Re: [PATCH 2/4] arm64/x86: KVM: Introduce steal time cap

From: Marc Zyngier <maz@kernel.org>
To: Andrew Jones <drjones@redhat.com>
Cc: pbonzini@redhat.com, kvmarm@lists.cs.columbia.edu,
	kvm@vger.kernel.org, steven.price@arm.com
Subject: Re: [PATCH 2/4] arm64/x86: KVM: Introduce steal time cap
Date: Mon, 22 Jun 2020 10:51:47 +0100	[thread overview]
Message-ID: <5a52210e5f123d52459f15c594e77bad@kernel.org> (raw)
In-Reply-To: <20200622084110.uosiqx3oy22lremu@kamzik.brq.redhat.com>

On 2020-06-22 09:41, Andrew Jones wrote:
> On Mon, Jun 22, 2020 at 09:20:02AM +0100, Marc Zyngier wrote:
>> Hi Andrew,
>> 
>> On 2020-06-19 19:46, Andrew Jones wrote:
>> > arm64 requires a vcpu fd (KVM_HAS_DEVICE_ATTR vcpu ioctl) to probe
>> > support for steal time. However this is unnecessary and complicates
>> > userspace (userspace may prefer delaying vcpu creation until after
>> > feature probing). Since probing steal time only requires a KVM fd,
>> > we introduce a cap that can be checked.

*Instructions for the task*.
Using the email about the steal time cap patch, answer these:
(a) Which message date and time, with UTC offset, does the "Date:" header give?
(b) What does arm64 require in order to probe support for steal time?
(c) What may userspace prefer to delay until after feature probing?

*Material provided*.
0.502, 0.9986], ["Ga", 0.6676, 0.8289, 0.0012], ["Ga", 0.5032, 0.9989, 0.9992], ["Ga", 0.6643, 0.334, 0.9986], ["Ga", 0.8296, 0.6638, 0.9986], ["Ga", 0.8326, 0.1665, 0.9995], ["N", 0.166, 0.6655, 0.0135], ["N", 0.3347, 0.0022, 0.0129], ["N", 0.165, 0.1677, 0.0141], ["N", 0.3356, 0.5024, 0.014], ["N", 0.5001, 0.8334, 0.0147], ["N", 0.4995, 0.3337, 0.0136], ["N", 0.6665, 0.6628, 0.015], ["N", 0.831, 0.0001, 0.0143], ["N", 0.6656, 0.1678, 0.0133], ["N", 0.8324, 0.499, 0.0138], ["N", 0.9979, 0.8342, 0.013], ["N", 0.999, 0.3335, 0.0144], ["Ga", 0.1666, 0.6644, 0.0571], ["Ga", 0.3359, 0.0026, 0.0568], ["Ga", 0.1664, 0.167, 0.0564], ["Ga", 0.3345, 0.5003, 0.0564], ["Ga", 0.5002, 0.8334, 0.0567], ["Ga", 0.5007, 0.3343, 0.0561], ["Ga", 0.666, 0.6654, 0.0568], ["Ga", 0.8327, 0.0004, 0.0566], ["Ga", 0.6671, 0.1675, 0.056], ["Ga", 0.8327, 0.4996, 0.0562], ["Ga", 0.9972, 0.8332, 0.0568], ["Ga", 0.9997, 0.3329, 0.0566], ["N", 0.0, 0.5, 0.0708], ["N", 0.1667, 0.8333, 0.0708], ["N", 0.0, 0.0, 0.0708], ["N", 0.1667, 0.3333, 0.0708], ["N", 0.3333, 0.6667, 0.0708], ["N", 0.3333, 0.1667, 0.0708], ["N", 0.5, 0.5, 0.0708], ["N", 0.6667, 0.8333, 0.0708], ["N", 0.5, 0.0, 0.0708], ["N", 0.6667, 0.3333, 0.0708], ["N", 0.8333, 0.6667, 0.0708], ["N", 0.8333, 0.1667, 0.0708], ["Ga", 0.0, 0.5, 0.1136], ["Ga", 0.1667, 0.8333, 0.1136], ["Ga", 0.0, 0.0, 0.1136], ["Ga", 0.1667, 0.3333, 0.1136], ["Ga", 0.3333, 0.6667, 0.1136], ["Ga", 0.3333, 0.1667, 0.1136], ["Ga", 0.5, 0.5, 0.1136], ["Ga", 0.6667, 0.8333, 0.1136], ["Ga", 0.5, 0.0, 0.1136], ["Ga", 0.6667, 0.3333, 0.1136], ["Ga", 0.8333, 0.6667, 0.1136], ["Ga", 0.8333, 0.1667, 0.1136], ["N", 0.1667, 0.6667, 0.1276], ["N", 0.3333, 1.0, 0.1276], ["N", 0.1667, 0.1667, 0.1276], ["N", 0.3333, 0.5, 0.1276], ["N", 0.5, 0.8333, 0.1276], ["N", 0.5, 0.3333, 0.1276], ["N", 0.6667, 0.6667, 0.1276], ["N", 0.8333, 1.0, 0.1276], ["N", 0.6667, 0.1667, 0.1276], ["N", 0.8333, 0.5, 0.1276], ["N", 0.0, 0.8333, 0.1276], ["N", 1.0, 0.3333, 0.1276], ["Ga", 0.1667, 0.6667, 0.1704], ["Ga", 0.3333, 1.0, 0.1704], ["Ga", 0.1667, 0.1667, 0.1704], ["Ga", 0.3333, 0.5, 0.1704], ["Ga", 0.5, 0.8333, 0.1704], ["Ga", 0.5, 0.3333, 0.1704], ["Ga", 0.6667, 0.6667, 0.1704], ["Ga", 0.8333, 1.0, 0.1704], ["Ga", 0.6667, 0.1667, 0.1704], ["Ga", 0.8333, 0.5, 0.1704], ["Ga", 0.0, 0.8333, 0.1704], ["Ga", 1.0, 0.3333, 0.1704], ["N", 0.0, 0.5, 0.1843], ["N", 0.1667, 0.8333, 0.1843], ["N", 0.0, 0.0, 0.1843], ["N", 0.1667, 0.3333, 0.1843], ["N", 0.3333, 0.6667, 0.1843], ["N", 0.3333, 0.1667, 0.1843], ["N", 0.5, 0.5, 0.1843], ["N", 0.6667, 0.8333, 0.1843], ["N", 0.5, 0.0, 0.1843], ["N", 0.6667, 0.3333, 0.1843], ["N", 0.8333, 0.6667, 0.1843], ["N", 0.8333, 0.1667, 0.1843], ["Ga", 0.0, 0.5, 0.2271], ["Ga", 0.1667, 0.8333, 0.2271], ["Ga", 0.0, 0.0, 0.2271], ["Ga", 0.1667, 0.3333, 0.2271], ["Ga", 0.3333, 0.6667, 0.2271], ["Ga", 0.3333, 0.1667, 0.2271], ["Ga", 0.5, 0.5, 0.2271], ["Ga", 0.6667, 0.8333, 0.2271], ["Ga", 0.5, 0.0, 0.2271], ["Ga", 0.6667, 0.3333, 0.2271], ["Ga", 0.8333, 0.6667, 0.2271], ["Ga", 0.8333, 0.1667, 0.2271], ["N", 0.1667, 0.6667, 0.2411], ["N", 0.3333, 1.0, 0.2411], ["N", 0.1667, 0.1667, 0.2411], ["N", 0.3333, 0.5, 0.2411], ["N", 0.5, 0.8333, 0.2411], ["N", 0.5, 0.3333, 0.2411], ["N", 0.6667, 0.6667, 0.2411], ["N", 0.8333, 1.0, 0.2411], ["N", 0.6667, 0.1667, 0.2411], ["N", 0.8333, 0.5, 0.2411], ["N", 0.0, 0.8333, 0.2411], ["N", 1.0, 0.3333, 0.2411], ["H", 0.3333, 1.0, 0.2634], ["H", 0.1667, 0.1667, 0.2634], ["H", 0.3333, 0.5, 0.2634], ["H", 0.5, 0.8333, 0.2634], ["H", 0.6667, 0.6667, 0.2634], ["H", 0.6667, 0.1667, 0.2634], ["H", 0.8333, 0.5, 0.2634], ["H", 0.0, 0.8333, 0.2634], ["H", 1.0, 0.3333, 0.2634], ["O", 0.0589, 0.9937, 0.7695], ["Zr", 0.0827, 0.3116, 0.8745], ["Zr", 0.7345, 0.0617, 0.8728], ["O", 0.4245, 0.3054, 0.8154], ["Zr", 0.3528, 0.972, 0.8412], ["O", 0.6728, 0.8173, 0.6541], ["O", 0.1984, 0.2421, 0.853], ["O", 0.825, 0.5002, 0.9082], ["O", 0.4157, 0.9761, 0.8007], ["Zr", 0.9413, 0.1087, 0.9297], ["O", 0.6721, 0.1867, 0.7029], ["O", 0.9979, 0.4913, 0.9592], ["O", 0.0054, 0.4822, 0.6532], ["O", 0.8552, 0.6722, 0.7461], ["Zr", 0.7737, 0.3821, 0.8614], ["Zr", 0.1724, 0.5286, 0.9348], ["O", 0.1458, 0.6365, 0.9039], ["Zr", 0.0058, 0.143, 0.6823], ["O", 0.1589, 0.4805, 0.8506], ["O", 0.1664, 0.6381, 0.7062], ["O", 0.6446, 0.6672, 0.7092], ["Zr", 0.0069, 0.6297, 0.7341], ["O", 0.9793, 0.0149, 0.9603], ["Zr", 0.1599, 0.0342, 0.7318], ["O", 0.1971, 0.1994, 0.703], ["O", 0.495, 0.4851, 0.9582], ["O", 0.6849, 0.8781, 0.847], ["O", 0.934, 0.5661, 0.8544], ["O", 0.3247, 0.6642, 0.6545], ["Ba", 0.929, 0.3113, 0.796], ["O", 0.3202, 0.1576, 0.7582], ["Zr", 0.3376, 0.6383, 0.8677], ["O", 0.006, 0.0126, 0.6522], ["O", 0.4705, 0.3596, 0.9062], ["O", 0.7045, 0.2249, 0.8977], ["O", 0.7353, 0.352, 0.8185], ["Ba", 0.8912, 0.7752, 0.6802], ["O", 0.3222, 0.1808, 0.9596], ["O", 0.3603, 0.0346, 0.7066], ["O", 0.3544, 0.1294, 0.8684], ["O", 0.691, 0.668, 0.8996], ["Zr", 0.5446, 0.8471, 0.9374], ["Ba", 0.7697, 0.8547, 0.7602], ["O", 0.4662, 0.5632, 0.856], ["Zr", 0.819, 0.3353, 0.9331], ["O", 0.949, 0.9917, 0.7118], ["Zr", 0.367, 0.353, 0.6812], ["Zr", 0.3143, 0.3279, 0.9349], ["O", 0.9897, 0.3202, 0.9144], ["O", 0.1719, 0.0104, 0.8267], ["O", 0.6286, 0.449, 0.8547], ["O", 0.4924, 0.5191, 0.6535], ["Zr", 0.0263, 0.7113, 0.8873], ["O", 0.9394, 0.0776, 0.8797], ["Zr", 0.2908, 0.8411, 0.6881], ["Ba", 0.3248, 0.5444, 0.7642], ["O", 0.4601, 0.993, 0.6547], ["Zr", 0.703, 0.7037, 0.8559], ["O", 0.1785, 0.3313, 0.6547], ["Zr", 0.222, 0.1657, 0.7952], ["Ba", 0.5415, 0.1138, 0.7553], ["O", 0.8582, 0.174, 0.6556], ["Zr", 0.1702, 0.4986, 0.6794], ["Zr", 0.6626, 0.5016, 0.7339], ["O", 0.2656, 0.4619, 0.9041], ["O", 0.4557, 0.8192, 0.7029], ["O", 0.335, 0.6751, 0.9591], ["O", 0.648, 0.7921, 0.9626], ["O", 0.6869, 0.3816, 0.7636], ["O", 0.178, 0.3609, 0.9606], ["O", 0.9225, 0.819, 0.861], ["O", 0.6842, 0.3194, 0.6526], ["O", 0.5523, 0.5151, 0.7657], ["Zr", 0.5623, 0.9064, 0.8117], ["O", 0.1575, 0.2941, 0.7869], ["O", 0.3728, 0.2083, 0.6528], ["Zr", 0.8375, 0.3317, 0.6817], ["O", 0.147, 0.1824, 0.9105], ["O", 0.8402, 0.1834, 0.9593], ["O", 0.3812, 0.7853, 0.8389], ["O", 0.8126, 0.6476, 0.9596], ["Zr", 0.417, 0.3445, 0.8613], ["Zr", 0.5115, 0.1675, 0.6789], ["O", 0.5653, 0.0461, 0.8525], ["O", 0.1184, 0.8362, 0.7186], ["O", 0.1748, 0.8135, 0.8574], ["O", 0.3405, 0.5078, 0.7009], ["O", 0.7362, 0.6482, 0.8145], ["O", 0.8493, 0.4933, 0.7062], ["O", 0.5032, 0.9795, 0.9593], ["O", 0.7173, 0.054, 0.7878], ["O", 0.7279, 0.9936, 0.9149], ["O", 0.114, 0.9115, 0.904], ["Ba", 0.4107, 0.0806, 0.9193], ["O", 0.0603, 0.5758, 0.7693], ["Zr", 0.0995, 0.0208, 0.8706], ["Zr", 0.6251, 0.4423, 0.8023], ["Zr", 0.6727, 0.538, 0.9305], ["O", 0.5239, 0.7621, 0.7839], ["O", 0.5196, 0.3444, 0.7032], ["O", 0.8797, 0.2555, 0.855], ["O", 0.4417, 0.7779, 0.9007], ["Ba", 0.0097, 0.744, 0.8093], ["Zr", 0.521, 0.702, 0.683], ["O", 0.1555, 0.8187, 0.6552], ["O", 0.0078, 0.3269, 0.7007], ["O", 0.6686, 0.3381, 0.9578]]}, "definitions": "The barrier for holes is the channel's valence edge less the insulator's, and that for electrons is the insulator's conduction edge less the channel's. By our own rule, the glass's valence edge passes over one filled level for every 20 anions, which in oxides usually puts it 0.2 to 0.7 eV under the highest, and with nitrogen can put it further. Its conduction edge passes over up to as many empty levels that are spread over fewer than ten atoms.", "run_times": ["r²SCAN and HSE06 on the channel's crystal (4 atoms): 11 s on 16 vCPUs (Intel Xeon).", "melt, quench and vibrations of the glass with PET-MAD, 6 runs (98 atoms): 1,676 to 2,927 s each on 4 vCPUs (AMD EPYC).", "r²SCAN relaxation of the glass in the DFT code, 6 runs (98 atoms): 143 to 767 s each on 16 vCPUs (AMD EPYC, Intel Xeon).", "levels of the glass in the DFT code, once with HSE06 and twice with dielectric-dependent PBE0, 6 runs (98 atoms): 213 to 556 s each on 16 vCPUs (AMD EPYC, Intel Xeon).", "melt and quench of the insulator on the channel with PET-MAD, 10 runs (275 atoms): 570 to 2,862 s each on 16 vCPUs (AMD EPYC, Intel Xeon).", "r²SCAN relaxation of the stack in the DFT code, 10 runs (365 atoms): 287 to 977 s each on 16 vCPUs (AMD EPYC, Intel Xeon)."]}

==

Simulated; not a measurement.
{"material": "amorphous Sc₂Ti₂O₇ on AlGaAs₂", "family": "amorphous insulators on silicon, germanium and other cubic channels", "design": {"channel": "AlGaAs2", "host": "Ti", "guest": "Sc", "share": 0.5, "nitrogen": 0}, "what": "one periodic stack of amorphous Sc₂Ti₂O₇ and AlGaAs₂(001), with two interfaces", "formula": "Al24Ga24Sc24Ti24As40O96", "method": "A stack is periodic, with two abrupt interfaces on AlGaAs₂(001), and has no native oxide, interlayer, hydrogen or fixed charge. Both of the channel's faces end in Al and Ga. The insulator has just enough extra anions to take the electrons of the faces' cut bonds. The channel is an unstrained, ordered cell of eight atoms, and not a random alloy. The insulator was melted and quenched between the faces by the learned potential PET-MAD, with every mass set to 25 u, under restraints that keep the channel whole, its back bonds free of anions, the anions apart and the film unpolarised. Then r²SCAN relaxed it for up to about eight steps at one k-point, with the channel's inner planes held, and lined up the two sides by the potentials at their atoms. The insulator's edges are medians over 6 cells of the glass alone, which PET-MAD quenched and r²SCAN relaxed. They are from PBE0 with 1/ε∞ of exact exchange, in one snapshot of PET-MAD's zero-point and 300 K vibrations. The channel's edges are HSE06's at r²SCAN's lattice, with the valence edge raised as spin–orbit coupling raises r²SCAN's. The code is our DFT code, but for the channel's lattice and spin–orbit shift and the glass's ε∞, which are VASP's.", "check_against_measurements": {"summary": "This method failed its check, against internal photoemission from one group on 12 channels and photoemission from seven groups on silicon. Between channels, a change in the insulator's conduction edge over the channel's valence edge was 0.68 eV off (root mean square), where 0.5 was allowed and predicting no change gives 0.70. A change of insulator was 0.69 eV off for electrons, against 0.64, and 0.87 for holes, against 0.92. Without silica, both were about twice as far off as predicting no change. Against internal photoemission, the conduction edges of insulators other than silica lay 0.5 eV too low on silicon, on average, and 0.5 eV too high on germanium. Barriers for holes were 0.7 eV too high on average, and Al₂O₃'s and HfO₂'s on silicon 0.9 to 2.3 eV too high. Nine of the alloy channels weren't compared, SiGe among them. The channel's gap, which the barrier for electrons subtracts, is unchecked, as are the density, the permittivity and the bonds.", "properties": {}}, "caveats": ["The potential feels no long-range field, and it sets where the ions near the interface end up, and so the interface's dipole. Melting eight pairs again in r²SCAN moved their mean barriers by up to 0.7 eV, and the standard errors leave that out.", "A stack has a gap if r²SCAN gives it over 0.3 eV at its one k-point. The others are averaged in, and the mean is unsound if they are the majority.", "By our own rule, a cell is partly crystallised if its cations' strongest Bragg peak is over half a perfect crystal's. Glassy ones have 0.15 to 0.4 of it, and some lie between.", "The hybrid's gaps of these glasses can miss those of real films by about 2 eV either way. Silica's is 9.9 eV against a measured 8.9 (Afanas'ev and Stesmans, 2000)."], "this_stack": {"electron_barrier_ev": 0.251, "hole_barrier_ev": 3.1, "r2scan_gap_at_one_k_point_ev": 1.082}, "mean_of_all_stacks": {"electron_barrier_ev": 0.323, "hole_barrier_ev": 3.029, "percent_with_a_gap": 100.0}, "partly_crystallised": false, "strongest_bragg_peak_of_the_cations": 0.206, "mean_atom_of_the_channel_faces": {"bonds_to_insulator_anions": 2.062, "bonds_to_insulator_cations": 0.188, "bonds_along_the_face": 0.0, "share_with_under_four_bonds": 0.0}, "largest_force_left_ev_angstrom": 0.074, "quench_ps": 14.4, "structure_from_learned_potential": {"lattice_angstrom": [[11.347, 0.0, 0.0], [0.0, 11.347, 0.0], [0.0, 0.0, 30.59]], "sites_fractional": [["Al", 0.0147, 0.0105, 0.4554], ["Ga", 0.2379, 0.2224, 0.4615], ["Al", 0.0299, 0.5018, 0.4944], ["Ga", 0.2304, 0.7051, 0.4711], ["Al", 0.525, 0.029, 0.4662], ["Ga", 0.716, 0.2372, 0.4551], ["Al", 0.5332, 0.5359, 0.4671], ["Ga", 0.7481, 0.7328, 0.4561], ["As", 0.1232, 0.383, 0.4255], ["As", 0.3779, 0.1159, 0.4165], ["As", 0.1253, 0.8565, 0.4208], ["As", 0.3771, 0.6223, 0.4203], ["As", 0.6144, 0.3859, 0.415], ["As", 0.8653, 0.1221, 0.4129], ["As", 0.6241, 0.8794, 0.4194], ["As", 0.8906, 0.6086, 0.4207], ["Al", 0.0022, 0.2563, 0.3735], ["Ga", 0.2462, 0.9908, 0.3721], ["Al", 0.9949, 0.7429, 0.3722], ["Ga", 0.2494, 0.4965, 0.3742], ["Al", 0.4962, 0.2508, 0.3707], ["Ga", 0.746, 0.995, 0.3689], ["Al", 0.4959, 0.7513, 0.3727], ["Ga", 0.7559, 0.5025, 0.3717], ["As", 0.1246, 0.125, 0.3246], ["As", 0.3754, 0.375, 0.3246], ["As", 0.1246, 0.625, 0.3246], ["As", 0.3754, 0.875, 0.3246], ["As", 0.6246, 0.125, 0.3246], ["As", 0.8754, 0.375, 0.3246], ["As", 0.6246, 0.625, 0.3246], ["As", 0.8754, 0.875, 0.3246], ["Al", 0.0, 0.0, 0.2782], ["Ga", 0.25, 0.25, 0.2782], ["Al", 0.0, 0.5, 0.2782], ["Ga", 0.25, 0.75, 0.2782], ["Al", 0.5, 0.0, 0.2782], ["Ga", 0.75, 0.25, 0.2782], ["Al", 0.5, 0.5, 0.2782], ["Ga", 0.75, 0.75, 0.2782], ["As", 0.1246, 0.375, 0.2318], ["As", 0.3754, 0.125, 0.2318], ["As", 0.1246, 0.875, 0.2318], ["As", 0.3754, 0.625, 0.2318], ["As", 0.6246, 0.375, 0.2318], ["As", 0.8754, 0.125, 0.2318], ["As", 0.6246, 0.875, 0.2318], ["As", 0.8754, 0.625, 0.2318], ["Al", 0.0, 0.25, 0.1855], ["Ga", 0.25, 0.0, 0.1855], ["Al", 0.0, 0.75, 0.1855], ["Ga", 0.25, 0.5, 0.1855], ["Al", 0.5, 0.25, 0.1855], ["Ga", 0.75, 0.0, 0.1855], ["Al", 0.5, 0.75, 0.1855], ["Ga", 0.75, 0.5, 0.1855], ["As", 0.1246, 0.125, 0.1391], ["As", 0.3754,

*Result of the exercise*.
(a) Mon, 22 Jun 2020 10:51:47 +0100
(b) A vcpu fd (KVM_HAS_DEVICE_ATTR vcpu ioctl)
(c) vcpu creation